The Reverend Shawn Amos & The Brotherhood

The Reverend Shawn Amos & The Brotherhood

 The Reverend Shawn Amos’ swampy new album, “Blue Sky,” released under the moniker The Reverend Shawn Amos & The Brotherhood, is a collaboration between the Rev and some old friends: drummer Brady Blade (Buddy & Julie Miller, Indigo Girls), bassist Christopher Thomas (Norah Jones, Macy Gray), and longtime Rev guitarist Chris “Doctor” Roberts.

Friends of The Brotherhood are:

Piper Amos – voice

Sharlotte Gibson – voice

Kenya Hathaway – voice

Matt Hubbard – piano, Wurlitzer, Hammond

Ben Peeler – lap steel, pedal steel, dobro, mandolin

Album Produced by James Saez

Executive Producer Roy McClurg

Since 2018’s acclaimed, politically charged Breaks it Down, the Rev has been on the road nonstop. 2019 saw him alighting in Texas, where the South begins, the West ends, and something else is taking shape – a world away, geographically and culturally, from his native Los Angeles. Here, he gathered together the Brotherhood, creating a sense of home in his rootlessness. Blade, Thomas, and Roberts provide not only musical, but also spiritual and emotional support for embracing new territory, artistically and otherwise.

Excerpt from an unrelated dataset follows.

Computed values

According to optPBE-vdW, GaGePb in R-3m has a density of states within about 0.2 eV of the Fermi energy of 0.379 states/eV per atom. At the r2SCAN level, Ta2Mo3Ni in R-3m (on the lattice of Ta2V3Ni) shows a density of states within about 0.2 eV of the Fermi energy of 1.035 states/eV per atom, an intraband plasma frequency ω_p (isotropic average) of 4.382 eV, an intraband plasma energy for polarisation parallel to the basal plane of 4.566 eV, a ħω_p,c of 3.988 eV, a direction-averaged resistivity scaling figure of merit (ρ_0λ) of 8.643 10⁻¹⁶ Ω m² and an in-plane ρ_0 × λ (⊥ c) of 8.256 10⁻¹⁶ Ω m². According to r2SCAN, orthorhombic Ti2HfC3 in #71 has a density of states within about 0.2 eV of the Fermi energy of 0.130 states/eV per atom, an intraband plasma frequency ω_p (isotropic average) of 3.660 eV and a direction-averaged resistivity scaling figure of merit (ρ_0λ) of 25.36 10⁻¹⁶ Ω m². At the WC level, cubic CrMn2Ru in #225 (remark: doubtful) shows a density of states within about 0.2 eV of the Fermi energy of 0.603 states/eV per atom, an average v_F of 2.121 10⁵ m/s, a spin polarization P close to the Fermi level of 75.13 % and a largest local spin magnetic moment μ_spin of 3.220 μB. According to HISS, tetragonal BaLa2O2 in #139 has a density of states within about 0.2 eV of the Fermi energy of 0.675 states/eV per atom, an isotropic shear modulus μ (Hill approximation) of 11.43 GPa, a polycrystalline Young's modulus (Hill) of 30.26 GPa, an elastic stiffness coefficient c11 of 71.21 GPa, an elastic stiffness coefficient c12 of 5.67 GPa and an elastic stiffness coefficient c13 of 14.60 GPa. At the r²SCAN+SOC level, CaSc3N in Pm-3m shows a density of states within about 0.2 eV of the Fermi energy of 1.348 states/eV per atom. According to r2SCAN, cubic ScPdPtSn in #216 has a density of states within about 0.2 eV of the Fermi energy of 0.444 states/eV per atom, an average v_F of 5.911 10⁵ m/s, an intraband plasma frequency ω_p (isotropic average) of 4.954 eV and a direction-averaged resistivity scaling figure of merit (ρ_0λ) of 13.07 10⁻¹⁶ Ω m². At the mBEEF level, orthorhombic ordered SrRu2SiAs0.5P0.5 in #38 (uniaxial [010] strain of -1%) shows a density of states within about 0.2 eV of the Fermi energy of 0.456 states/eV per atom, a strain energy of 1.433 meV per atom and a uniaxial stress (+ tensile, − compressive) of -2.512 GPa. At the HSE06 level, tetragonal TiRhPtAl in #119 (keeping the TiCoPtAl lattice) shows a density of states within about 0.2 eV of the Fermi energy of 0.130 states/eV per atom. According to r2SCAN, CrAl in Pm-3m (remark: not the ground state) has a density of states within about 0.2 eV of the Fermi energy of 0.330 states/eV per atom, an average v_F of 4.334 10⁵ m/s, a spin polarization P close to the Fermi level of -55.85 % and a largest local spin magnetic moment μ_spin of 2.792 μB. At the r2SCAN level, cubic Tl4SbBi3 in #215 (keeping the In4SbBi3 lattice) shows a density of states within about 0.2 eV of the Fermi energy of 0.132 states/eV per atom. According to LDA, orthorhombic Ti3NbCN3 in #25 has a density of states within about 0.2 eV of the Fermi energy of 0.390 states/eV per atom. According to vdW-DF3-opt2, tetragonal MgIrGa in #107 (+2% equibiaxial strain in (001)) has a density of states within about 0.2 eV of the Fermi energy of 0.503 states/eV per atom, an average v_F of 3.657 10⁵ m/s, a strain energy of 5.854 meV per atom and a ⟨σ_∥⟩ (tension positive) of 3.051 GPa. At the rMS-RPBEl level, ZrTiCSe in R3m shows a density of states within about 0.2 eV of the Fermi energy of 0.180 states/eV per atom and an average v_F of 3.372 10⁵ m/s. At the PBEsol+SOC level, tetragonal Ti3Mn2Fe in #123 (-3% equibiaxial strain in (001)) shows a density of states within about 0.2 eV of the Fermi energy of 0.854 states/eV per atom and a largest local spin magnetic moment μ_spin of 0.027 μB. At the HSEsol level, hexagonal Mo2GaC in #194 (keeping the Hf2GaC lattice) shows a density of states within about 0.2 eV of the Fermi energy of 0.614 states/eV per atom.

Unlike past Shawn Amos collaborations with Matthew Sweet and Solomon Burke, the Brotherhood is in it for the long haul. “Everybody feels pride of ownership,” the Rev says of Blue Sky. The band has already hit the road and will tour through 2020. “These songs are really special to Shawn,” says Brady Blade, who previously hosted the Rev’s debut album at his Shreveport studio, and laid down drums. “It’s up to us whether we’re ready to jump in and contribute 150%. If we’re not, it’s not a brotherhood.”

Clearly, from the barn-burning blues stomp of “Counting Down the Days” to the smoky R & B of “Albion Blues” to the rollicking “27 Dollars,” the Brotherhood is, indeed, down. The material showcases Shawn Amos’s songwriting like no previous Rev outing; here furious, there vulnerable; here gadabout and crazy, there forlorn and tender; all buoyed by musicians emboldening a beloved family member.   “When I first played blues,” the Rev says, “I had no interest in writing. I put up a firewall between the Rev and my Americana past.” Meaning his three Shawn Amos albums, lauded singer-songwriter offerings featuring Ray Parker, Jr., Solomon Burke, and the Jayhawks’ Mark Olson. “But I slowly got the bug again. This is the first time I’ve had the space to try to be more of a singer-songwriter within the confines of the blues.”

Brady Blade says, “Brotherhood, to me, means togetherness, being able to interact with each other in a more personal way because it’s not like ‘Oh, he’s my boss. I’m just the side guy.’ The Brotherhood, in this context with Shawn, helps drive the music. Because the tension must be there. Also, the happiness must be there. For all of us, the happiness has definitely come out on this record.”

Happiness due in part to a creative spirit fully immersed in the work, able to access and manifest the nitty-gritty because his brothers have his back. “My whole artistic life has been a process of: how do I get all of me to show up?” the Rev says. “I fought hard to be here, so I’m gonna make sure all of me shows up.”